* _Problem to work on_
Based on the article about Mr. CASNR below, decide whether each of these statements agrees with it: (a) Winter Welcome celebrates the end of the fall semester; (b) more than 45 events take place on campus during the week of Winter Welcome; (c) Rivas has a minor in animal science. Reply yes or no for each one and quote the deciding words exactly.

Saicy Lytle

Saicy Lytle has 2 articles published.

More Than Mr. CASNR


On a normal January evening, Dane Rivas headed over to the livestock arena on the Texas Tech University campus to help set up for Winter Welcome. Rivas thought he was helping out as an Agri-Techsan. Little did he know he would win Mr. CASNR.

Winter Welcome is a weeklong tradition at Texas Tech University to celebrate the beginning of the spring semester. During this week, over 45 events are held on campus, including the Mr. CASNR contest.

Rivas is junior agricultural communication major and animal science minor from Tahoka, Texas. When he graduates in May 2019, Rivas plans to go into ministry with Raider Church and possibly attend graduate school.

“I was really nervous the whole day,” Rivas said. “I got ‘voluntold’ that I was going to do this.”

* _Data section_
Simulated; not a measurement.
{"formula": "LaNb3O9", "space_group": "C2/m", "property": "Bader charges", "method": {"name": "r²SCAN, with Bader's analysis of the density", "program": "our DFT code", "known_error": "In our tests on over 100 crystals, our DFT code's and VASP's mean charges of an element differed by 0.01 e in the median, and by about 0.3 e at most, in perchlorates, where our DFT code's match a calculation with all the electrons."}, "notes": ["Sites are numbered by element in the order of the structure's list, and are given only where an element's atoms differ by 0.05 e or more.", "A Bader charge is not an oxidation state: in a salt it's usually smaller, and in an alloy it also counts how the atoms share the space.", "Our own script averages the atoms' charges, and gives any maximum of the density on a bond between two like atoms of a non-metal or metalloid to those atoms.", "The remaining notes are on the crystal's structure and ground state.", "The gap in r²SCAN is typically 20 to 30% too narrow, by our tests."], "caution": "The crystal's structure or ground state is in some doubt; see the notes after the results.", "structure": {"cell": {"a": 16.696, "b": 5.537, "c": 9.747, "beta": 125.32}, "sites": [["La", "4i", 0.1696, 0, 0.0002], ["Nb", "4i", 0.0885, 0, 0.2489], ["Nb", "4i", 0.2413, 0, 0.7294], ["Nb", "4i", 0.4287, 0, 0.2601], ["O", "2a", 0, 0, 0], ["O", "2d", 0, 0.5, 0.5], ["O", "4i", 0.166, 0, 0.4947], ["O", "4i", 0.324, 0, 0.0041], ["O", "8j", 0.0093, 0.2386, 0.7678], ["O", "8j", 0.1641, 0.2432, 0.2298], ["O", "8j", 0.1734, 0.2488, 0.7681]], "relaxed_in": "r²SCAN", "starting_structure": "a calculated one from the Materials Project"}, "values": {"mean_charges_e": {"La": 2.2, "Nb": 2.92, "O": -1.22}, "charges_of_unlike_sites_e": {"O1": -1.22, "O2": -1.16, "O3": -1.15, "O4": -1.31, "O5": -1.2, "O6": -1.2, "O7": -1.26}, "mean_basin_volumes_Å3": {"La": 17.0, "Nb": 9.1, "O": 14.8}}, "ground_state": {"method": "r²SCAN", "program": "our DFT code", "energy_above_hull_meV_per_atom": 26, "magnetic_order": "none"}, "notes_on_the_results": {"notes": ["The basins leave out 3% of the cell, where the density is under 0.001 electrons per bohr³.", "The remaining notes are on the crystal's structure and ground state.", "The crystal lies 26 meV per atom above another structure of this formula, one from Alexandria in space group P2_1/m."]}, "run_times": {"this_property": ["Our DFT code, r²SCAN single point with Bader charges (26 atoms, 120 k-points): 19 s on 16 vCPUs (Intel Xeon)."]}}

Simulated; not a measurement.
{"formula": "Ba2NCl", "space_group": "R-3m", "property": "spin–orbit splittings at the band edges", "method": {"name": "r²SCAN with spin–orbit coupling", "program": "dft", "known_error": "In our tests on 11 semiconductors with no atom heavier than tellurium, r²SCAN's split-off energies were typically 5% under the measured ones (in Carrier and Wei, arXiv:cond-mat/0403409), while its gaps are usually too narrow, and its spin splittings have had only one test against measurement (Sakano et al., arXiv:1205.3005)."}, "notes": ["The bands, and so the gap, were made self-consistent with spin–orbit coupling, with no atom moved.", "The crystal has an inversion, which with time reversal keeps every level twofold, so no band's spins are split.", "Coordinates of k are in the reciprocal axes of the conventional cell.", "The remaining notes are on the crystal's structure and ground state.", "The gap in r²SCAN+rVV10 is typically 20 to 30% too narrow, by our tests."], "values": {"r²SCAN_gap_without_the_coupling_eV": 1.21, "r²SCAN_gap_with_the_coupling_eV": 1.2, "valence_top_at": "zone-boundary point k = (0, 0.5, 1)", "conduction_bottom_at": "zone-boundary point k = (0, 0.5, 1)", "valence_spin_splitting_meV": 0, "valence_spin_splitting_coefficient_α_eV_Å": 0, "conduction_spin_splitting_meV": 0, "conduction_spin_splitting_coefficient_α_eV_Å": 0}, "structure": {"cell": {"a": 4.075, "c": 22.747}, "sites": [["Ba", "6c", 0, 0, 0.2686], ["N", "3a", 0, 0, 0], ["Cl", "3b", 0, 0, 0.5]], "relaxed_in": "r²SCAN+rVV10", "starting_structure": "a calculated one from the Materials Project"}, "ground_state": {"method": "r²SCAN+rVV10", "program": "dft", "energy_above_hull_meV_per_atom": 0, "magnetic_order": "none"}, "notes_on_the_results": {"notes": ["Without the coupling, neither edge is a threefold level that lies clear of the other bands, so no split-off energy is given."]}, "run_times": {"this_property": ["r²SCAN single point, 2 runs (4 atoms): 4 s (100 k-points) and 5 s (392 k-points) on 4 vCPUs (AMD EPYC).", "r²SCAN single point with band energies, 2 runs (4 atoms, 100 k-points): 3 s (bands at 68 k-points) and 4 s (bands at 5 k-points) on 4 vCPUs (AMD EPYC).", "r²SCAN+SOC single point with band energies (4 atoms, 100 k-points, with a search for the band edges over many further k-points): 7 s on 16 vCPUs (AMD EPYC).", "Together these used 2.9 vCPU-minutes."]}}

* _Solution to the problem_
(a) No: "to celebrate the beginning of the spring semester".
(b) Yes: "During this week, over 45 events are held on campus".
(c) Yes: "animal science minor".